* _How to complete this task_:
What does the text on underground attractions in France say about these points?
1. In which area is the Grotte Chauvet located?
2. How many steps lead down into the Gouffre de Padirac for visitors who don't take the lift?
3. On what date does the Gouffre close for the winter?

* _Page text_:
━━━━━━
The largest and best known is perhaps the Lascaux caves in Dordogne, which are visited by upwards of 250,000 people per year. But the biggest and most-visited is the Grotte Chauvet (Caverne du Pont d’Arc) in the Ardèche, which gets nearly 600,000 visitors per year. The Catacombs in Paris are also popular, but there are many other underground attractions in France.
The massive ‘Gouffre de Padirac’ cave in the Dordogne Valley in the Lot, is a natural cavity 75 metres deep and 33 metres diameter. You get to it via a massive vertical hole in the ground which you can either walk down 543 steps or take the lift. The visit covers 2.2kms, but what makes it extra fun is that around 1km of that is travelled by boat. The river at the bottom of the caves flows through a series of caves, allowing up to 8,000 people per day to marvel at the rock formations.
Various activities which are periodically organised inside the caves including classical music concerts and music for the Fête de la Musique. You can also join a guided visit conducted entirely by the light of old fashioned oil lamps, just as Edouard-Alfred Martel discovered them back in 1889. He subsequently explored the caves with colleague George Beamish, whose great grand-daughter manages the caves today. The Gouffre closes on November 4 for the winter, but October is uncrowded (around 480,000 people visited last year) and a great time to visit for those who just want to see the caves in all their natural glory. See www.gouffre-de-padirac.com.
━━━━━━
* _Data excerpts_:
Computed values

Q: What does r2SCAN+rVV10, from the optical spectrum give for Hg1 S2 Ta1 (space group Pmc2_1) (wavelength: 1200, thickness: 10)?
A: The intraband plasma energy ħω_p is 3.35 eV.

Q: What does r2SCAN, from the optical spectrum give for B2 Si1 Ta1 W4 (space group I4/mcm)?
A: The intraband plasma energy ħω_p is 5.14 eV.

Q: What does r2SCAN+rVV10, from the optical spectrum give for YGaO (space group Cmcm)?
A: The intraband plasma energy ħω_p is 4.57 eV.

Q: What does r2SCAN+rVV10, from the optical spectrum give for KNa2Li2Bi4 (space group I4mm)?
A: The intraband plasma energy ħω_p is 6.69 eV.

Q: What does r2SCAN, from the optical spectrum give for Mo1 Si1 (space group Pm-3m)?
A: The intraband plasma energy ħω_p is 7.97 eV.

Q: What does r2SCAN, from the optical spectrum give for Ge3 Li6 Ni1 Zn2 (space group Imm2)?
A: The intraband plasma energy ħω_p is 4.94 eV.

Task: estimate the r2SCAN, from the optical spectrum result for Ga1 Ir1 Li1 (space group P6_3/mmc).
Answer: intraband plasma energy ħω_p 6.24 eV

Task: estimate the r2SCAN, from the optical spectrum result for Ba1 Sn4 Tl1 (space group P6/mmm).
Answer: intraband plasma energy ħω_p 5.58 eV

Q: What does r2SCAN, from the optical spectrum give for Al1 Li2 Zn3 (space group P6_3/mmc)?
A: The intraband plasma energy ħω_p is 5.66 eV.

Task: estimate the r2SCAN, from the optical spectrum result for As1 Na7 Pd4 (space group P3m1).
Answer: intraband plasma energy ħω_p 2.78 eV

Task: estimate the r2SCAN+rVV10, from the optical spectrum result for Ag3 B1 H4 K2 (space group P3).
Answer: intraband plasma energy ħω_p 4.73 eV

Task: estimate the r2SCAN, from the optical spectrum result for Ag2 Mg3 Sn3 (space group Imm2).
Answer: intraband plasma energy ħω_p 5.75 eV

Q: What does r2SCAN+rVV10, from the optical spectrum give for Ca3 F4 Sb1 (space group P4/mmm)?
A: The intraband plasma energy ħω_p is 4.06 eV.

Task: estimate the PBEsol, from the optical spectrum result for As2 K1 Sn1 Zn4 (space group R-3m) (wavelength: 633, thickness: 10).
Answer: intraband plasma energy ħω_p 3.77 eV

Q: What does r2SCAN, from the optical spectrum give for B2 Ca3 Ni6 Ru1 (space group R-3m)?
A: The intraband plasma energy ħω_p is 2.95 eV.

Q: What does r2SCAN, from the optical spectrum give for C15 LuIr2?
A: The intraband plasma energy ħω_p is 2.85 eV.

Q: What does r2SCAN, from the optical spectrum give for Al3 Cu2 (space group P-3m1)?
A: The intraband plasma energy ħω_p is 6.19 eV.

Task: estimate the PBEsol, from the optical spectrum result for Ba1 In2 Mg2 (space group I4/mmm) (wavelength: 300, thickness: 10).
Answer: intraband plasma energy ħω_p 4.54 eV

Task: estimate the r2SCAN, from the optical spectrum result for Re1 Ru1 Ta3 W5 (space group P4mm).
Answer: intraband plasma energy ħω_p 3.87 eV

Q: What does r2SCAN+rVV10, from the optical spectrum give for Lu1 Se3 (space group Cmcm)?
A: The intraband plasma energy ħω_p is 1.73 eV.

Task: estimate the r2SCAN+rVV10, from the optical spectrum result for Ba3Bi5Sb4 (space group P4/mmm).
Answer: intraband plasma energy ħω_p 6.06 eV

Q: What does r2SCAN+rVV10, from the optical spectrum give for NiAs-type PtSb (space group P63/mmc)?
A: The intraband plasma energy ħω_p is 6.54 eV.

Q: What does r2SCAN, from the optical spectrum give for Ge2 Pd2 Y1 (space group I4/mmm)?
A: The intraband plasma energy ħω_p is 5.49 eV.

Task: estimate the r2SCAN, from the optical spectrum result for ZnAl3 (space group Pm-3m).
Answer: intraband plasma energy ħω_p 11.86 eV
━━━━━━
* _Written solution_:
1. The Ardèche.
2. 543 steps.
3. November 4.